Embrace Duration in Rising Rates?

Let’s re-visit conventional thinking

When it comes to fixed income investing, the conventional thought suggests that as the economy progresses through a recovery, interest rates rise to reflect a more robust growth and inflationary backdrop. In response to the improving environment, central bankers gear up to endeavour on a rate hike campaign to prevent the economy from overheating. While we do not typically know exactly when rate hikes will begin, and how high policy rates will ultimately settle, the market is in constant re-calibration of expectations. 

Photo Jason Carvalho
Senior Capability Specialist, Fixed Income

This year has been one of those re-calibration years for bond investors. As the cycle progresses at warp speed, compared to cycles past, the bond market has been active in repricing rates across the curve, accounting for growth, inflation and policy path expectations. It has undoubtedly been challenging in 2021. 

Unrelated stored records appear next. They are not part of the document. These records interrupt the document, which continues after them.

SiGeO4 (100) (No. 65) (12.3 Å film) was studied in PW91 (remark: doubtful: it includes the strain energy of another functional's geometry), where its surface energy σ equals 1.0 J/m2. A neutral Pd vacancy (site 2 of 2) in Pd6ZnPb (P4/mmm) (32-atom cell, from the pure elements) was studied in DFT (PBEsol), where its E_form equals 1.2 eV. Within PET-OMat-S (machine-learned potential), In2AlBP4 (Cm) is found to have a G_VRH of 39.85 GPa, a Hill-averaged Young's modulus of 101.7 GPa, a ν_VRH of 0.276, a Vickers hardness H_V from an empirical formula of 6.018 GPa, a longitudinal acoustic velocity (polycrystalline average) of 5.736 km/s and a polycrystalline transverse sound velocity of 3.191 km/s. LuCo3B2 (No. 191) was studied in DFT (PBE), where its calculated E_gap equals 0.0 eV. Measurements on it find a band gap of 0 eV (a metal, no gap). Within hybrid DFT (HSE06), tetragonal lanthanum vanadate (100) (11.3 Å film) is found to have an E_vac − E_CBM of 3.7 eV. SnSi2CGe2 (100) (No. 119) (7.3 Å film) was studied in WC, where its workfunction equals 4.7 eV. Within rSCAN, the neutral V_Ge defect in Si7Ge (No. 215) (32-atom cell, Ge-rich) (remark: doubtful: it includes the strain energy of another functional's geometry) is found to have an E_form of 4.2 eV. SnGe2Si7 (No. 8) was studied in GFN1-xTB (tight binding), where its calculated E_LUMO − E_HOMO equals 0.000 eV. Within HSEsol, CdI2-type manganese(II) iodide (remark: not the ground state) is found to have a largest on-site spin moment of 4.519 Bohr magnetons. Experimentally, it has an ordered moment of 4.6 μB (CdI2 type, for Mn, helimagnetic phase). Cu2GeSe4 (No. 121) was studied in DFT (PBE) (remark: doubtful: it includes the strain energy of another functional's geometry), where its heat of formation equals -0.1 eV atom⁻¹. IrSbS (100) (No. 31) (3.8 Å film) was studied in DFT (LDA), where its average nearest-neighbor distance equals 2.361 Å, its slab thickness d between the centres of the outermost atoms equals 2.795 Å and its minimum distance between any two atoms equals 2.250 Å. Within MACE-MPA-0+D3(BJ) (machine-learned potential), LaY3O4I4 (I4mm) is found to have a heat of formation of -3.0 eV atom⁻¹. In2Ga3Sb5 (No. 44) was studied in DFT (r2SCAN), where its a-axis lattice constant equals 4.457 Å, its b lattice parameter equals 22.33 Å, its lattice parameter c equals 6.289 Å, its D_calc equals 5.560 g/cc, its average nearest-neighbor distance equals 2.689 Å and its minimum distance between any two atoms equals 2.656 Å. Within DFT (LDA), SnSi2Ge3 (11-20) (No. 156) (8.1 Å film, hydrogen-capped) is found to have an IP of 4.4 eV. Within AM05, the As_Ge defect (next to 3 Ge and 1 Si) in GeSi2 (No. 156) (1 in 12) is found to have a calculated largest spacing between adjacent energy levels near the Fermi level of 0.267 eV and a calculated E_LUMO − E_HOMO of 0.000 eV. The (100) surface of RbMoRuAs2 (I-4m2) (7.8 Å film) was studied in DFT (PBE), where its mean density of states in a window of roughly ±0.2 eV centred on E_F equals 1.023 states/eV per atom. Within DFT (PBE), Al substituting for Sn in Cu2ZnSnS4 (I-4) (1 in 4) is found to have a ΔE_sub of -1.5 eV. Within HSE06@PBE, Pb2SnSe2Te (010) (No. 44) (12.4 Å film) is found to have an E_vac − E_CBM of 3.4 eV. Within DFT (PBE), HfZrSi4 (100) (No. 51) (3.7 Å film) is found to have a workfunction of 4.2 eV. Mg2Zn (10-10) (No. 189) (13.9 Å film) was studied in DFT (PBE), where its average nearest-neighbor distance equals 2.835 Å, its slab thickness d between the centres of the outermost atoms equals 12.45 Å and its minimum distance between any two atoms equals 2.708 Å. Within DFT (PBE), the (100) surface of Co2HfSi2 (I4/mmm) (7.5 Å film) is found to have a workfunction of 4.6 eV. Within DFT (PBEsol), wurtzite cadmium sulfide (11-20) (No. 186) (8.4 Å film) is found to have an IP of 6.1 eV. In experiments on CdS (P63mc), the ionisation energy is 7.21 eV. In4S4TeSe (No. 1) was studied in SCAN, where its volume equals 24 A^3/atom. Within DFT (PBE), CoPt3Ge2Si2 (Pm) is found to have a mean density of states in a window of roughly ±0.4 eV centred on E_F of 0.279 states/eV per atom. Within DFT (r2SCAN), a neutral In-on-Ga antisite in CuPt-ordered InGaAs2 (R3m) (28-atom cell) is found to have a mean radial displacement of the defect's first coordination shell (positive outward) of 0.139 Å and a largest displacement of a host atom of 0.139 Å. Ba2HfPbO6 (No. 123) was studied in DFT (PBEsol), where its a-axis lattice constant equals 5.955 Å, its lattice parameter c equals 4.224 Å, its D_calc equals 8.383 g/cc, its average nearest-neighbor distance equals 2.255 Å and its mean interatomic distance between barium and its 12 nearest neighbouring atoms equals 2.981 Å. tungsten mononitride (10-10) (No. 186) (5.0 Å film) was studied in r2SCAN+rVV10, where its workfunction equals 5.0 eV. In the lab, WN (phase not stated) shows a work function of 5 eV. Within PBE+D3(BJ), Ga4Te3S (No. 156) is found to have an a-axis lattice constant of 3.973 Å, a lattice parameter c of 16.27 Å, a D_calc of 5.178 g/cc, an average nearest-neighbor distance of 2.522 Å and a mean interatomic distance between sulfur and its 3 nearest neighbouring atoms of 2.461 Å. Within HSE06@PBE, yttrium orthoaluminate (No. 62) is found to have a calculated E_gap of 7.7 eV. Within revPBE, Al3N2P (No. 156) is found to have a mean density of states in a window of roughly ±0.4 eV centred on E_F of 0.110 states/eV per atom. The P_Se defect (next to 2 Re and 1 W) in W3ReS6Se2 (No. 8) (25% P) was studied in PBE+D3(BJ) (remark: doubtful), where its mean density of states in a window of roughly ±0.4 eV centred on E_F equals 0.157 states/eV per atom. The (010) surface of MgZn2O3 (Imm2) (4.9 Å film) was studied in HSE06@PBE, where its E_vac − E_CBM equals 3.8 eV.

Calculated properties

Compound	Space group	System	Functional	Remark	Result	observed
Zn7S4Se3	R3m	-	r2SCAN+rVV10	-	theoretical largest gap near E_F 2.016 eV; theoretical ε(lowest unoccupied) − ε(highest occupied) 2.016 eV	-
SnGe3Si2N8	R-3m	-	DSH	-	theoretical largest gap near E_F 3.129 eV; theoretical ε(lowest unoccupied) − ε(highest occupied) 3.129 eV	-
triclinic CaGe2O5	-	Mn-for-Ge substitution (site 3 of 3), 1-in-8 replacement	LDA	doubtful	theoretical largest gap near E_F 0.530 eV	-
Cu2BaO2	I4_1/amd	Sr-for-Ba substitution, 1-in-6 replacement	r2SCAN+rVV10	-	theoretical largest gap near E_F 1.639 eV; theoretical ε(lowest unoccupied) − ε(highest occupied) 1.639 eV	-
Zn4MgTe5	I-4m2	Cd-for-Zn substitution (site 1 of 2), 1-in-12 replacement	r²SCAN	-	theoretical largest gap near E_F 1.880 eV; theoretical ε(lowest unoccupied) − ε(highest occupied) 1.880 eV	-
AlVO4	F-43m	-	HISS	-	theoretical largest gap near E_F 5.905 eV; theoretical ε(lowest unoccupied) − ε(highest occupied) 5.905 eV	-
KCs3S2	P-4m2	O-for-S substitution, 1-in-8 replacement	HSE06	-	theoretical largest gap near E_F 2.550 eV; theoretical ε(lowest unoccupied) − ε(highest occupied) 2.550 eV	-
InScO3	R3	H-for-O substitution (site 2 of 2), 1-in-24 replacement	HSE06	-	theoretical largest gap near E_F 3.145 eV; theoretical ε(lowest unoccupied) − ε(highest occupied) 1.083 eV; total spin magnetic moment of the cell 1 μ_B; largest atomic spin magnetic moment 0.177 μ_B	-
LiH3O2	C2/m	neutral O vacancy (4-fold site), 48-atom cell	LDA	-	theoretical largest gap near E_F 4.868 eV; theoretical ε(lowest unoccupied) − ε(highest occupied) 4.868 eV	-
BiVO4	C2	Sb substituting for Bi, 1 in 4	GGA-PBEsol	-	theoretical largest gap near E_F 2.630 eV; theoretical ε(lowest unoccupied) − ε(highest occupied) 2.630 eV	-
InGa6P7	P1	neutral Ga vacancy (site 2 of 3), 28-atom cell	GGA-PBEsol	-	theoretical largest gap near E_F 1.115 eV; theoretical ε(lowest unoccupied) − ε(highest occupied) 0.000 eV	-
inverse spinel magnesium orthotitanate	Imma	-	GGA-PBEsol	-	theoretical largest gap near E_F 2.682 eV; theoretical ε(lowest unoccupied) − ε(highest occupied) 2.682 eV	-
PoO2 (polonium dioxide)	Fm-3m	Te-for-Po substitution, 1-in-16 replacement	PBEsol+D3(BJ)	-	theoretical largest gap near E_F 1.347 eV; theoretical ε(lowest unoccupied) − ε(highest occupied) 1.347 eV	-
CuAlCl4	Pna21	Te substituting for Cl (site 1 of 4), 1 in 16	HSE06	-	theoretical largest gap near E_F 2.527 eV; theoretical ε(lowest unoccupied) − ε(highest occupied) 1.585 eV; total spin magnetic moment of the cell 1 μ_B; largest atomic spin magnetic moment 0.544 μ_B	undoped CuAlCl4 (P-42c): optical gap = 4.3 eV (powder, diffuse reflectance edge)
SrScCuTe3	Cmcm	-	r²SCAN	-	theoretical largest gap near E_F 0.516 eV; theoretical ε(lowest unoccupied) − ε(highest occupied) 0.516 eV	-
Zr2FePtSb2	I-42d	Ru substituting for Fe, 1 in 4	vdW-DF-cx+U	-	theoretical largest gap near E_F 0.987 eV; theoretical ε(lowest unoccupied) − ε(highest occupied) 0.987 eV	-
MgMn2SnO6	R3	N substituting for O (site 1 of 2), 1 in 24	r2SCAN+rVV10	-	theoretical largest gap near E_F 0.319 eV; theoretical ε(lowest unoccupied) − ε(highest occupied) 0.000 eV	-
SnAuAs	P1	neutral As on the Au site, 36 atoms per supercell	B3PW91	doubtful	theoretical largest gap near E_F 0.766 eV; theoretical ε(lowest unoccupied) − ε(highest occupied) 0.766 eV	-
ZrS3 (zirconium trisulfide)	P2_1/m	Mg-for-Zr substitution, 1-in-8 replacement	r2SCAN+D3(BJ)	-	theoretical largest gap near E_F 0.938 eV; theoretical ε(lowest unoccupied) − ε(highest occupied) 0.442 eV	undoped ZrS3 (ZrSe3 type, P21/m): optical gap = 2.2 eV (optical absorption)
BaHfS3 (barium hafnium sulfide)	R-3c	-	HSE06	-	theoretical largest gap near E_F 1.968 eV; theoretical ε(lowest unoccupied) − ε(highest occupied) 1.968 eV	-
Cd2ZnS2Te	P3m1	-	HSE03	-	theoretical largest gap near E_F 1.074 eV; theoretical ε(lowest unoccupied) − ε(highest occupied) 1.074 eV	-
AgCl (silver chloride)	R3m	Zn-for-Ag substitution (site 1 of 4), 1-in-16 replacement	LDA	-	theoretical largest gap near E_F 1.054 eV; theoretical ε(lowest unoccupied) − ε(highest occupied) 0.000 eV	undoped AgCl (rock salt, Fm-3m): band gap = 3.25 eV (indirect)
chalcopyrite copper aluminum ditelluride	-	Cr-for-Al substitution, 1-in-8 replacement	HSE06	-	theoretical largest gap near E_F 1.323 eV; theoretical ε(lowest unoccupied) − ε(highest occupied) 0.000 eV; total spin magnetic moment of the cell 3 μ_B; largest atomic spin magnetic moment 3.643 μ_B	undoped CuAlTe2 (I-42d): band gap = 2.06 eV (approximate)
Sn5S6Se4	P-3m1	neutral Se vacancy defect (site 2 of 2), 45 atoms per supercell	r2SCAN+D3(BJ)+SOC	-	theoretical largest gap near E_F 0.431 eV; theoretical ε(lowest unoccupied) − ε(highest occupied) 0.431 eV	undoped SnS1.2Se0.8 (alloy, P-3m1): band gap = 1.71 eV (300 K, piezoreflectance)
hexagonal lithium peroxide	P6_3/mmc	Ta-for-Li substitution (site 2 of 2), 1-in-16 replacement	GGA-PBEsol	doubtful: the moment doesn't fit the electron count, so bands are partly filled on this k-mesh	theoretical largest gap near E_F 2.877 eV; theoretical ε(lowest unoccupied) − ε(highest occupied) 0.000 eV	undoped LiO (P63/mmc): optical gap = 3.0 eV (powder, 295 K, UV/Vis diffuse reflectance)
RbB2NbO6	Pmn21	-	GGA-PBEsol	-	theoretical largest gap near E_F 3.258 eV; theoretical ε(lowest unoccupied) − ε(highest occupied) 3.258 eV	-
Cu3PS2Se2	Pmn2_1	Sb-for-Se substitution (site 1 of 2), 1-in-8 replacement	HSE06	-	theoretical largest gap near E_F 0.484 eV; theoretical ε(lowest unoccupied) − ε(highest occupied) 0.484 eV; total spin magnetic moment of the cell 1 μ_B; largest atomic spin magnetic moment 0.365 μ_B	-
Ge3N4	P31c	Ta substituting for Ge (site 2 of 2), 1 in 12	WC	-	theoretical largest gap near E_F 2.259 eV; theoretical ε(lowest unoccupied) − ε(highest occupied) 0.000 eV	-
NaMnO4 (sodium permanganate)	P2_1/c	neutral Na vacancy defect, 24 atoms per supercell	B3LYP	doubtful	theoretical largest gap near E_F 1.655 eV	-
In4Ca2O7N	P1	two solute atoms far from each other	PBE0	doubtful	theoretical largest gap near E_F 2.376 eV	-
SiGe5N8	Pm	neutral Si on the Ge site (site 5 of 5), 28 atoms per supercell	GW (G0W0@PBEsol)	-	theoretical largest gap near E_F 4.186 eV; theoretical ε(lowest unoccupied) − ε(highest occupied) 4.186 eV	-
Ga5NPAs3	Imm2	-	r2SCAN+D3(BJ)	-	theoretical largest gap near E_F 0.550 eV; theoretical ε(lowest unoccupied) − ε(highest occupied) 0.550 eV	-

Central bankers, too, are turning more hawkish and signaling their time to act may be sooner than anticipated. Markets interpret the recent rhetoric from the Bank of Canada to mean some time in the middle-quarters of 2022. Are Canadian fixed income markets destined for a lost year of returns? 

History does not repeat, but it often rhymes 

Although conventional thinking associates a rate hike campaign with rising rates, it is important to note that not all rates are made the same. 

The beauty of bond market dynamics is that different factors affect different segments of the yield curve. While some rates rise, others may fall when it is the same new information being disseminated. For example, a flattening yield curve may be driven by short-term rates rising in anticipation of policy rate hikes. Conversely, longer-term rates may remain steady or fall as longer-term inflation expectations are adjusted. 

With respect to potential performance in the lead up to rate hikes, longer term rates generate higher yields and have an outsized benefit to falling rates relative to the headwinds faced from rising short-term rates. This is due to higher sensitivity to interest rate changes of the former. As many investors seek to remove duration by moving into short-term bonds or reducing fixed income exposure to proactively protect capital, they may be missing out on market opportunities. Duration has historically been a very valuable tool at this point of the cycle.